Tim Ross told Christian Today that he was "naturally a little disappointed" at the recommendation. "From my perspective, the idea behind remote Communion reinforces the unity of the Church Catholic," he said. "It's a symbolic statement that the Church of Christ is not defined by a parochial togetherness in time and space, but by its universal unity in Christ who, though the power of the Spirit, is always and everywhere present."

He warned that as pressure on ministerial resources grew the question of how to meet people's sacramental needs would become more urgent. "Rather than establishing tight and confining practices, it might be more helpful, at this critical time in the Methodist Church's life, to find a kind of constructive flexibility that will allow room for experiment and see where the God of surprises may lead us," he said.

The move was also criticised by theologians who specialise in social media. Dr Bex Lewis, a research fellow in the CODEC Research Centre for Digital Theology noted that radio stations had broadcast Communion services in which people were encouraged to take part at home for years. She said that she "struggled to understand" why an online Communion would be inappropriate.

She told Christian Today: "In many ways, it is part of a larger debate about the 'reality' of online space. For many of those in the younger generation in particular, online/offline have become redundant terms – let alone virtual/real – as the two seamlessly interweave.

"I can understand the concerns that people have, but I'm yet to be convinced."

Methodist theologian Rev Dr Peter Phillips, himself a former secretary of the Faith and Order Committee and CODEC's director of research, said that the problem lay in the understanding and practice of communion among mainline denominations.
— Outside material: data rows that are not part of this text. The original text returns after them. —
Simulation summary

| formula | space group | system | functional | remark | result | measured |
|---|---|---|---|---|---|---|
| Ga₂SbBr | P6̄m2, hexagonal | - | rev-vdW-DF2 | - | heat of formation -0.21 eV/atom | - |
| ordered In₀.₇₅Al₀.₂₅ | P4/mmm, tetragonal | - | DFT-PBE | - | average DOS within approximately ±0.2 eV of the Fermi level 0.476 states/eV per atom; avg. Fermi velocity vF 10.24 10⁵ m/s | - |
| zinc-blende Si₀.₅Ge₀.₅ | F4̄3m, cubic | - | GW (G0W0@PBE) | - | computed Eg 1.02 eV | Si0.5Ge0.5 (alloy, amorphous): optical gap 1.43 eV (film, hydrogenated a-Si,Ge:H, about 50 at.% Ge, magnetron sputtered, Tauc plot) |
| PtTe₂ (platinum ditelluride) | - | two-dimensional crystal | DFT-PBE | - | computed direct band gap 1.030 eV | - |
| Zr₂V₂WRe | C2/m, monoclinic | - | DFT (r2SCAN) | doubtful: it includes the strain energy of another functional's geometry | heat of formation -0.25 eV/atom | - |
| GeSi2N4 | Pm | at 6 GPa | DFT-PBEsol | - | average volume per atom 10.8 Å³/atom | - |
| ordered GeS₀.₅Se₀.₅ | Pmn2₁, orthorhombic | at 3 GPa | GLLB-SC | - | computed Eg 1.32 eV | GeS0.5Se0.5 (alloy, Pnma) at ambient pressure: band gap 1.38 eV (polarised absorption and photoreflectance) |
| beta-MoSi2 | P6222 | +3.6% biaxial strain in the (0001) plane | DFT-PBE | - | average volume per atom 14.2 Å³/atom | unstrained MoSi2 (I4/mmm): volume 13.42 Å³/atom (diffraction) |
| TaNb₂C₃ | R32, rhombohedral | under uniaxial strain of -1.5% in the [0001] direction | DFT-PBEsol | - | length of lattice vector a 5.257 Å; lattice parameter c 8.450 Å; density ρ 9.921 g/cm³; mean nearest-neighbor separation 2.244 Å; shortest Nb nearest-neighbour distance 2.244 Å; largest Nb–ligand distance in the first coordination shell 2.256 Å | - |
| CdSnO₃ (cadmium metastannate) | C2/m, monoclinic | - | DFT-PBEsol | - | length of lattice vector a 11.98 Å; lattice constant b 3.257 Å; lattice parameter c 7.339 Å; density ρ 6.759 g/cm³; mean nearest-neighbor separation 2.058 Å; cell angle beta (conventional cell) 106.6 deg | CdSnO3 (perovskite type, Pnma): density 7.615 g/cm³ (X-ray cell volume) |
| InAlPAs | P3m1, trigonal | under uniaxial strain of +4.5% in the [112̄0] direction | GW (G0W0@PBE) | - | computed direct band gap 0.872 eV | - |
| orthorhombic chromium monoboride | - | biaxial ε∥ = -1.6%, (001) plane | SevenNet-l3i5 (machine-learned potential) | - | average volume per atom 8.2 Å³/atom | unstrained CrB (Cmcm): volume 8.50 Å³/atom (diffraction) |
| ordered AlP₀.₄As₀.₆ | Cm, monoclinic | with the lattice vectors of Ga₅P₂As₃ | HSEsol | - | computed Eg 1.94 eV | - |
| Mg2SnGeO6 | R3 | - | LAK | - | electron effective mass m* 0.33 m0 | - |
| Cs3RbLi2In2Br12 | R3m | - | DFT (r2SCAN) | - | electron effective mass m* 0.60 m0 | - |
| Hf₃Co₂Si₃ | Cmcm, orthorhombic | +2% biaxial (001) strain at constant perpendicular cell length | PET-MAD-S 1.6 (machine-learned potential) | - | E(ε) − E(0) 13.27 meV atom⁻¹; average in-plane stress (tensile positive) 6.850 GPa | - |
| 4H-Cu | P63/mmc | - | SevenNet-l3i5 (machine-learned potential) | - | average volume per atom 11.8 Å³/atom | Cu (Fm-3m): volume 11.81 Å³/atom (diffraction) |
| FePS3 | - | sheet | DFT-PBEsol | - | vacuum work function 5.23 eV | - |
| RuSi | P213 | on the lattice of CoSi | PET-OMAD-S (machine-learned potential) | - | modulus of rigidity (Hill average) 195.0 GPa; E_VRH 523.4 GPa; c11 814.0 GPa; c12 422.1 GPa; c44 194.3 GPa; isotropic Poisson ratio (VRH) 0.342 | - |
| Hf₂PtNiGe₂ | P4̄m2, tetragonal | biaxial ε∥ = +2%, (001) plane | GW (G0W0@PBE) | - | computed Eg 0.75 eV | - |
| MgLuIn3Zn3 | P-4m2 | - | PET-OMat-S (machine-learned potential) | - | minimum optical phonon frequency ω_min at the Γ point (imaginary modes negative) 47.51 cm^-1 | - |
| ScGaY₂N₄ | P4̄2m, tetragonal | - | DFT-PBEsol | - | minimum optical phonon frequency ω_min at the Γ point (imaginary modes negative) 123.2 cm^-1 | - |
| LuPb₂AsSe₆ | P4/mmm, tetragonal | - | revTPSS | - | average DOS within approximately ±0.2 eV of the Fermi level 0.676 states/eV per atom | - |
| ordered Mg₀.₂Zn₀.₈O | R3m, rhombohedral | - | MACE-MPA-0+D3(BJ) (machine-learned potential) | without LO-TO splitting | ω_max(Γ) 566 cm^-1 | - |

"As long as you believe that a priest or minister must preside at Communion, as these denominations do in varying degrees, and that presiding means performing certain acts, including the taking, blessing, breaking and distributing of the bread and wine, then that act must be done by a real flesh and blood president who can only be located in a real, physical place," he said.

Phillips said that Communion was "both local and translocal" and "a place where time and space combine in worshipping God": "To limit Communion to a local flesh and blood celebration makes a mockery of that."

He added that "while it is true that physical presence seems to be the best way for humans to experience mutual presence with one another, it is wrong to say that it is the only form of presence. We are can be present, even in attenuated form, through the telephone, through Skype, through video."

Phillips concluded that "of course" God could bless bread and wine located in different places and that people in different places could be united in one act of worship.

"The specific problem here is that the Methodist Church, and the other main denominations, cannot fit that to their normal practice and to change that practice would fundamentally undermine key aspects of the way that the Church is managed and Communion celebrated within their churches," he said.